◆ WHAT NEEDS TO BE DONE:
Among the records below, find the line that has "Se -1.56 4.847 14.404"; from there, give the lines again exactly, and stop after the line that has "Relaxed structures: Te".

◆ MATERIAL PROVIDED:
Relaxed crystal structures

Gd2CoAl4Ge2 (I4/mmm), relaxed in r2SCAN:
{"group": "I4/mmm", "cell": {"a": 4.133, "c": 19.53}, "sites": [["Gd", "4e", 0, 0, 0.1837], ["Co", "2a", 0, 0, 0], ["Al", "8g", 0, 0.5, 0.065], ["Ge", "4e", 0, 0, 0.3387]]}

Pr2CoAl4Si2 (I4/mmm), relaxed in r2SCAN:
{"group": "I4/mmm", "cell": {"a": 4.178, "c": 19.823}, "sites": [["Pr", "4e", 0, 0, 0.1839], ["Co", "2a", 0, 0, 0], ["Al", "8g", 0, 0.5, 0.0642], ["Si", "4e", 0, 0, 0.3448]]}

Lu2CoGa4Ge2 (I4/mmm), relaxed in r2SCAN:
{"group": "I4/mmm", "cell": {"a": 4.09, "c": 19.009}, "sites": [["Lu", "4e", 0, 0, 0.1798], ["Co", "2a", 0, 0, 0], ["Ga", "8g", 0, 0.5, 0.0672], ["Ge", "4e", 0, 0, 0.3289]]}

Lu2CoAl4Ge2 (I4/mmm), relaxed in r2SCAN:
{"group": "I4/mmm", "cell": {"a": 4.063, "c": 19.128}, "sites": [["Lu", "4e", 0, 0, 0.1844], ["Co", "2a", 0, 0, 0], ["Al", "8g", 0, 0.5, 0.0665], ["Ge", "4e", 0, 0, 0.334]]}

Am2CoAl4Ge2 (I4/mmm), relaxed in r2SCAN:
{"group": "I4/mmm", "cell": {"a": 4.141, "c": 19.904}, "sites": [["Am", "4e", 0, 0, 0.1861], ["Co", "2a", 0, 0, 0], ["Al", "8g", 0, 0.5, 0.0649], ["Ge", "4e", 0, 0, 0.3449]]}

Pr2CoGa4Si2 (I4/mmm), relaxed in r2SCAN:
{"group": "I4/mmm", "cell": {"a": 4.213, "c": 19.584}, "sites": [["Pr", "4e", 0, 0, 0.1805], ["Co", "2a", 0, 0, 0], ["Ga", "8g", 0, 0.5, 0.0644], ["Si", "4e", 0, 0, 0.3411]]}

Gd2CoGa4Ge2 (I4/mmm), relaxed in r2SCAN:
{"group": "I4/mmm", "cell": {"a": 4.168, "c": 19.346}, "sites": [["Gd", "4e", 0, 0, 0.1791], ["Co", "2a", 0, 0, 0], ["Ga", "8g", 0, 0.5, 0.0653], ["Ge", "4e", 0, 0, 0.3337]]}
Relaxed crystal structures

BaCa(O2)2 (P4/mmm), relaxed in r2SCAN:
{"group": "P4/mmm", "cell": {"a": 3.611, "c": 6.721}, "sites": [["Ba", "1a", 0, 0, 0], ["Ca", "1d", 0.5, 0.5, 0.5], ["O", "2g", 0, 0, 0.3897], ["O", "2h", 0.5, 0.5, 0.1117]]}

HfZrO4 (Cmmm), relaxed in HSEsol:
{"group": "Cmmm", "cell": {"a": 6.802, "b": 6.816, "c": 3.218}, "sites": [["Zr", "2a", 0, 0, 0], ["Hf", "2c", 0.5, 0, 0.5], ["O", "4h", 0.195, 0, 0.5], ["O", "4i", 0, 0.3063, 0]]}

BaCa(O2)2 (P-1), relaxed in r2SCAN:
{"group": "P-1", "cell": {"a": 7.904, "b": 4.092, "c": 5.663, "alpha": 88.48, "beta": 88.03, "gamma": 80.5}, "sites": [["Ba", "1a", 0, 0, 0], ["Ba", "1d", 0.5, 0, 0], ["Ca", "2i", 0.2542, 0.4571, 0.5017], ["O", "2i", 0.0149, 0.175, 0.4956], ["O", "2i", 0.5742, 0.0921, 0.4996], ["O", "2i", 0.2183, 0.4336, 0.9025], ["O", "2i", 0.7092, 0.4336, 0.8911]]}

Relaxed structures: MoSe2 on BiTeI

In the stack, the two sheets are strained by up to about 3% to share a cell.

The stack (Bi4I4Mo7Se14Te4), relaxed in r2SCAN+rVV10:
33
Lattice="8.7314 0 0 -4.3657 7.5616 0 0 0 24.728" pbc="T T F"
Te 2.183 1.26 7.003
Te 6.548 1.26 7.003
Te -0.001 5.041 7.003
Te 4.366 5.042 7.003
Bi 4.365 0.001 8.708
Bi -2.183 3.782 8.708
Bi 2.182 3.78 8.709
Bi -4.365 7.561 8.709
I 0.003 2.524 10.79
I 4.363 2.519 10.78
I -2.184 6.302 10.792
I 2.185 6.3 10.791
Se 2.181 0.532 14.403
Se 7.79 1.608 14.408
Se 4.679 2.692 14.419
Se 1.559 3.772 14.402
Se -1.56 4.847 14.404
Se 4.053 5.931 14.402
Se 0.93 7.013 14.406
Mo 0.31 0.17 16.068
Mo 5.923 1.249 16.073
Mo 2.804 2.331 16.07
Mo -0.313 3.41 16.068
Mo 5.3 4.492 16.071
Mo 2.181 5.572 16.067
Mo -0.939 6.651 16.068
Se 2.181 0.531 17.73
Se 7.794 1.61 17.731
Se 4.676 2.691 17.733
Se 1.557 3.771 17.73
Se -1.56 4.85 17.731
Se 4.052 5.932 17.73
Se 0.933 7.011 17.731
Relaxed structures: Te

In pure Te, a fraction x of the Te atoms was replaced by Se. Every composition used one cell of 8 atoms, and the atoms and the lattice relaxed.

Te (P4/mmm), relaxed in PBEsol (VASP):
{"group": "P4/mmm", "cell": {"a": 3.151, "c": 3.149}, "sites": [["Te", "1b", 0, 0, 0.5]]}

Te (P4/mmm), relaxed in r2SCAN (our DFT code):
{"group": "P4/mmm", "cell": {"a": 3.191, "c": 3.182}, "sites": [["Te", "1b", 0, 0, 0.5]]}

TeSe (P4/mmm), relaxed in PBEsol (VASP):
{"group": "P4/mmm", "cell": {"a": 4.132, "c": 3.095}, "sites": [["Se", "1b", 0, 0, 0.5], ["Te", "1d", 0.5, 0.5, 0.5]]}

TeSe (P4/mmm), relaxed in r2SCAN (our DFT code):
{"group": "P4/mmm", "cell": {"a": 4.144, "c": 3.194}, "sites": [["Se", "1b", 0, 0, 0.5], ["Te", "1d", 0.5, 0.5, 0.5]]}

TeSe3 (Cmmm), relaxed in PBEsol (VASP):
{"group": "Cmmm", "cell": {"a": 5.795, "b": 8.077, "c": 4.087}, "sites": [["Se", "2b", 0, 0.5, 0], ["Se", "4j", 0, 0.2537, 0.5], ["Te", "2a", 0, 0, 0]]}

Se (Pm-3m), relaxed in PBEsol (VASP):
{"group": "Pm-3m", "cell": {"a": 2.787}, "sites": [["Se", "1a", 0, 0, 0]]}

Relaxed structures: WSi2

In WSi2, one Si atom in 18 was replaced by C or Cd. All runs used one cell of 27 atoms, in which the atoms and the lattice relaxed.

C substituting for Si in WSi2 (P6222), 1 in 18, relaxed in r2SCAN (VASP):
27
Lattice="0 -7.9459 0 6.8383 -3.9729 -0.0203 -2.2988 3.9729 6.5479" pbc="T T T"
Si 4.591 -9.207 0.013
W 2.252 -7.945 0.017
C 0 -6.964 0
W 0 -3.862 0
Si 2.291 -2.648 -0.005
Si 0 -1.252 0
W 1.115 -5.985 2.054
Si 5.729 -3.315 2.126
Si 5.689 -8.573 2.152
Si 3.434 -7.271 2.175
W 5.663 -5.936 2.183
Si 3.408 -4.647 2.179
Si 1.171 -3.324 2.169
W 3.438 -1.995 2.182
Si 1.117 -0.655 2.19
Si 1.131 -4.647 4.348
W 1.102 -1.995 4.346
Si 3.423 -0.655 4.338
W -1.123 2.01 4.345
Si -1.19 -3.315 4.402
Si 3.369 -3.324 4.358
Si -1.15 -0.627 4.376
Si 1.106 0.674 4.353
W 3.425 -5.985 4.474
Si 2.249 -2.648 6.532
Si -0.051 -1.261 6.515
W 2.287 0.001 6.51

C substituting for Si in WSi2 (P6222), 1 in 18, relaxed in PBEsol (Quantum ESPRESSO):
27
Lattice="0 -7.9281 0 6.8248 -3.964 -0.0247 -2.2985 3.964 6.5404" pbc="T T T"
Si 4.585 -9.195 0.015
W 2.243 -7.924 0.015
C 0 -6.915 0
W 0 -3.865 0
Si 2.287 -2.643 -0.007
Si 0 -1.253 0
W 1.107 -5.974 2.044
Si 5.718 -3.303 2.112
Si 5.677 -8.552 2.151
Si 3.423 -7.253 2.172
W 5.652 -5.924 2.176
Si 3.401 -4.638 2.173
Si 1.165 -3.319 2.165
W 3.427 -1.991 2.178
Si 1.112 -0.655 2.184
Si 1.126 -4.638 4.343
W 1.1 -1.991 4.338
Si 3.414 -0.655 4.332
Si 1.104 0.675 4.344
W -1.125 2.004 4.34
Si -1.192 -3.303 4.404
Si 3.361 -3.319 4.35
Si -1.15 -0.624 4.365
W 3.42 -5.974 4.471
Si 2.24 -2.643 6.523
Si -0.058 -1.267 6.501
W 2.283 0.004 6.501

Cd substituting for Si in WSi2 (P6222), 1 in 18, relaxed in r2SCAN (VASP):
27
Lattice="0 -8.0475 0 6.9821 -4.0238 0.0309 -2.2976 4.0238 6.566" pbc="T T T"
Cd 0 -6.726 0
Si 4.652 -6.727 0.024
Si 2.316 -5.343 0.031
W 4.566 -4.077 0.026
W 0 -3.929 0
Si 0 -1.346 0
Si 5.818 -8.725 2.198
Si 3.548 -7.416 2.211
W 5.84 -6.042 2.23
Si 3.441 -4.652 2.202
Si 1.203 -3.349 2.202
W 3.507 -2.006 2.209
Si 1.136 -0.636 2.175
W 1.201 -6.004 2.301
Si 5.825 -3.404 2.252
W 3.484 -6.004 4.296
Si -1.141 -3.404 4.345
Si 1.244 -4.652 4.395
Si 3.482 -3.349 4.395
W 1.178 -2.006 4.388
Si -1.134 -0.677 4.399
Si 3.548 -0.636 4.422
Si 1.137 0.632 4.386
W -1.155 2.006 4.367
Si 2.368 -5.343 6.566
W 0.118 -4.077 6.571
Si 0.033 1.32 6.573

Cd substituting for Si in WSi2 (P6222), 1 in 18, relaxed in PBEsol (Quantum ESPRESSO):
27
Lattice="0 -8.0296 0 6.9645 -4.0148 0.0306 -2.292 4.0148 6.5545" pbc="T T T"
Cd 0 -6.707 0
Si 4.641 -6.711 0.023
Si 2.306 -5.336 0.03
W 4.558 -4.066 0.025
W 0 -3.922 0
Si 0 -1.334 0
Si 5.804 -8.704 2.196
Si 3.536 -7.397 2.205
W 5.824 -6.029 2.225
Si 3.436 -4.645 2.196
Si 5.813 -3.393 2.243
Si 1.197 -3.342 2.198
W 3.497 -2.002 2.203
Si 1.137 -0.637 2.174
W 1.197 -5.993 2.294
W 3.475 -5.993 4.291
Si -1.14 -3.393 4.342
Si 1.237 -4.645 4.389
Si 3.475 -3.342 4.387
W 1.175 -2.002 4.382
Si -1.132 -0.675 4.39
Si 3.535 -0.637 4.411
Si 1.137 0.633 4.38
W -1.152 2.001 4.36
Si 2.367 -5.336 6.555
W 0.114 -4.066 6.56
Si 0.032 1.318 6.562

Relaxed structures: NbSnS2

One point defect at a time was put into NbSnS2: Nb vacancy; Sn-on-Nb antisite; Sn vacancy. The perfect cell has 32 atoms. Its lattice was held, and the atoms relaxed.

A neutral Nb vacancy in NbSnS2 (P63/mmc), 32-atom cell, relaxed in PBE (VASP):
{"group": "P-6m2", "cell": {"a": 6.702, "c": 17.582}, "sites": [["Nb", "1c", "1/3", "2/3", 0], ["Nb", "3j", 0.3303, 0.1652, 0], ["Nb", "3k", 0.0161, 0.508, 0.5], ["S", "2i", "2/3", "1/3", 0.088], ["S", "2i", "2/3", "1/3", 0.4144], ["S", "6n", 0.1669, 0.3339, 0.089], ["S", "6n", 0.1673, 0.3346, 0.4119], ["Sn", "2i", "2/3", "1/3", 0.2482], ["Sn", "6n", 0.1689, 0.3378, 0.2568]]}

A neutral Sn-on-Nb antisite in NbSnS2 (P63/mmc), 32-atom cell, relaxed in PBE (VASP):
{"group": "P-6m2", "cell": {"a": 6.702, "c": 17.582}, "sites": [["Nb", "1c", "1/3", "2/3", 0], ["Nb", "3j", 0.3335, 0.1667, 0], ["Nb", "3k", 0.0061, 0.5031, 0.5], ["S", "2i", "2/3", "1/3", 0.0885], ["S", "2i", "2/3", "1/3", 0.4127], ["S", "6n", 0.1667, 0.3334, 0.0883], ["S", "6n", 0.1752, 0.3504, 0.4086], ["Sn", "1b", 0, 0, 0.5], ["Sn", "2i", "2/3", "1/3", 0.248], ["Sn", "6n", 0.166, 0.332, 0.2462]]}

A neutral Sn vacancy in NbSnS2 (P63/mmc), 32-atom cell, relaxed in PBE (VASP):
{"group": "C2", "cell": {"a": 11.609, "b": 6.702, "c": 17.582, "beta": 90.0}, "sites": [["Nb", "4c", 0.0818, 0.2476, 0.2494], ["Nb", "4c", 0.0818, 0.754, 0.2494], ["Nb", "4c", 0.165, 0.0008, 0.7506], ["Nb", "4c", 0.1671, 0.5008, 0.7506], ["S", "4c", 0.0001, 0.5008, 0.8387], ["S", "4c", 0.0003, 0.5008, 0.6624], ["S", "4c", 0.0005, 0.0008, 0.661], ["S", "4c", 0.0005, 0.0008, 0.8403], ["S", "4c", 0.2493, 0.7502, 0.1613], ["S", "4c", 0.2493, 0.2514, 0.1613], ["S", "4c", 0.2494, 0.2511, 0.3376], ["S", "4c", 0.2494, 0.7505, 0.3376], ["Sn", "2a", 0, 0.5021, 0], ["Sn", "2b", 0, 0.0006, 0.5], ["Sn", "2b", 0, 0.5008, 0.5], ["Sn", "4c", 0.2483, 0.7536, 0], ["Sn", "4c", 0.2499, 0.2505, 0.5]]}

Relaxed surfaces of CoNi (Pmma)

Miller indices refer to the conventional cell with roughly a = 4.0 Å, b = 2.5 Å, c = 4.3 Å. A slab's termination, or an adsorbate's site, needn't be the most stable one. Unless it was free, the lattice is the bulk crystal's, which may come from another functional.

A (100) slab (4 Co and 4 Ni atoms, net moment 9.9 μB), relaxed in RPBE:
8
Lattice="2.4923 0 0 0 4.4134 0 0 0 20.1438" pbc="T T F"
Ni 1.246 3.686 7.039
Co 0 1.505 7.061
Co 0 2.921 9.041
Ni 1.246 0.712 9.052
Co 0 1.493 11.103
Ni 1.246 3.702 11.092
Ni 1.246 0.727 13.105
Co 0 2.908 13.083

A (100) slab with O added as an adsorbate (8 Co, 8 Ni and 1 O atoms, net moment 20.2 μB), relaxed in RPBE with the first 8 atoms held:
17
Lattice="-4.9846 0 0 -2.4923 -4.4134 0 0 0 20.1438" pbc="T T F"
Co -4.985 -2.908 5.811
Co -2.492 -2.908 5.811
Ni -3.738 -0.727 5.789
Ni -1.246 -0.727 5.789
Ni -6.231 -3.702 7.802
Ni -3.738 -3.702 7.802
Co -4.985 -1.493 7.791
Co -2.492 -1.493 7.791
Ni -3.738 -0.717 9.818
Ni -1.246 -0.721 9.844
Co -5.003 -2.914 9.859
Co -2.473 -2.914 9.859
Ni -3.738 -3.671 11.805
Ni -6.231 -3.645 11.935
Co -5.043 -1.503 11.891
Co -2.434 -1.503 11.891
O -3.738 -0.793 13.006

A (100) slab with O added as an adsorbate (8 Co, 8 Ni and 1 O atoms, net moment 20.1 μB), relaxed in RPBE with the first 8 atoms held:
17
Lattice="-4.9846 0 0 -2.4923 -4.4134 0 0 0 20.1438" pbc="T T F"
Co -4.985 -2.908 5.811
Co -2.492 -2.908 5.811
Ni -3.738 -0.727 5.789
Ni -1.246 -0.727 5.789
Ni -6.231 -3.702 7.802
Ni -3.738 -3.702 7.802
Co -4.985 -1.493 7.791
Co -2.492 -1.493 7.791
Co -4.987 -2.918 9.834
Co -2.492 -2.918 9.836
Ni -1.247 -0.731 9.837
Ni -3.739 -0.704 9.852
Ni -3.74 -3.693 11.799
Ni -6.232 -3.721 11.912
Co -4.948 -1.5 11.893
Co -2.531 -1.499 11.894
O -1.247 -2.199 13.042

Relaxed structures: NaFeF3

In NaFeF3, every Fe atom was replaced by Co or Ni. Each began in the structure of NaFeF3, and the atoms and the lattice relaxed within its symmetry.

NaCoF3 (Cmcm), spin-polarized, relaxed in PBEsol (Quantum ESPRESSO):
{"group": "Cmcm", "cell": {"a": 2.959, "b": 10.227, "c": 7.38}, "sites": [["Co", "4a", 0, 0, 0], ["F", "4c", 0, 0.0735, 0.75], ["F", "8f", 0, 0.3681, 0.5584], ["Na", "4c", 0, 0.2539, 0.25]]}

NaNiF3 (Cmcm), spin-polarized, relaxed in PBEsol (Quantum ESPRESSO):
{"group": "Cmcm", "cell": {"a": 3.022, "b": 10.002, "c": 7.319}, "sites": [["F", "4c", 0, 0.0761, 0.75], ["F", "8f", 0, 0.3725, 0.5559], ["Na", "4c", 0, 0.2531, 0.25], ["Ni", "4a", 0, 0, 0]]}

Relaxed structures: P4/mmm TiAl(110) on I4/mmm SnF4(001)

1 cell of TiAl(110) on 1 of SnF4(001), with [001] along [100]; the film is strained by +2.4% and +0.1% in the plane and −1.2% along its normal. The learned potential PET-MAD placed the film on the substrate, for up to three pairs of terminations. DFT then relaxed up to 6 Å on each side of the interface, with the rest of the substrate held and the rest of the film rigid, and the same atoms of each slab alone.

The interface (6 Al, 20 F, 5 Sn and 6 Ti atoms), relaxed in r2SCAN+rVV10:
37
Lattice="4.0647 0 0 0 4.0647 0 0 0 43.2" pbc="T T F"
F 4.053 0 6.514
F 4.063 2.03 8.377
F 2.028 4.061 8.377
Sn 4.061 4.061 8.392
F 4.061 0.003 10.282
F 2.03 2.034 10.415
F 2.032 0 12.306
F 0 2.032 12.306
Sn 2.032 2.032 12.306
F 0 0 14.209
F 2.032 2.032 14.206
Sn 0 0 16.109
F 2.032 0 16.109
F 0 2.032 16.109
F 0 0 18.009
F 2.032 2.032 18.012
F 2.032 0 19.912
F 0 2.032 19.912
Sn 2.032 2.032 19.912
F 2.01 2.051 21.94
F 0.036 3.946 22.264
Sn 1.729 3.844 23.379
F 0.825 2.141 24.57
F 3.856 0.231 25.618
F 2.764 2.245 26.023
Ti 0.848 1.766 26.577
Al 2.966 3.753 27.072
Ti 0.941 3.764 28.834
Al 3.003 1.736 28.913
Al 2.989 3.759 30.833
Ti 0.953 1.729 30.904
Al 2.985 1.725 32.83
Ti 0.955 3.757 32.827
Ti 0.952 1.724 34.762
Al 2.985 3.757 34.807
Al 2.981 1.724 36.717
Ti 0.95 3.754 36.709

The strained slab of P4/mmm TiAl(110) alone (6 Al and 6 Ti atoms), relaxed in r2SCAN+rVV10:
12
Lattice="4.0647 0 0 0 4.0647 0 0 0 23.04" pbc="T T F"
Ti 0.978 1.71 6.667
Al 3.01 3.743 6.652
Al 3.011 1.71 8.537
Ti 0.978 3.743 8.604
Ti 0.979 1.71 10.541
Al 3.011 3.743 10.531
Al 3.01 1.711 12.486
Ti 0.98 3.742 12.483
Ti 0.977 1.71 14.418
Al 3.01 3.743 14.464
Al 3.006 1.71 16.374
Ti 0.974 3.739 16.365
Relaxed crystal structures

PbZrO3 (R-3), relaxed in HSE06+D3:
{"group": "R-3", "cell": {"a": 5.523, "c": 18.282}, "sites": [["Zr", "6c", 0, 0, 0.1635], ["Pb", "6c", 0, 0, 0.3794], ["O", "18f", -0.0038, 0.3613, 0.5611]]}

PbHfO3 (R-3), relaxed in HSE06+D3:
{"group": "R-3", "cell": {"a": 5.49, "c": 18.571}, "sites": [["Hf", "6c", 0, 0, 0.1646], ["Pb", "6c", 0, 0, 0.3808], ["O", "18f", -0.0028, 0.3614, 0.5601]]}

◆ ANSWER TO THIS EXERCISE:
Se -1.56 4.847 14.404
Se 4.053 5.931 14.402
Se 0.93 7.013 14.406
Mo 0.31 0.17 16.068
Mo 5.923 1.249 16.073
Mo 2.804 2.331 16.07
Mo -0.313 3.41 16.068
Mo 5.3 4.492 16.071
Mo 2.181 5.572 16.067
Mo -0.939 6.651 16.068
Se 2.181 0.531 17.73
Se 7.794 1.61 17.731
Se 4.676 2.691 17.733
Se 1.557 3.771 17.73
Se -1.56 4.85 17.731
Se 4.052 5.932 17.73
Se 0.933 7.011 17.731
Relaxed structures: Te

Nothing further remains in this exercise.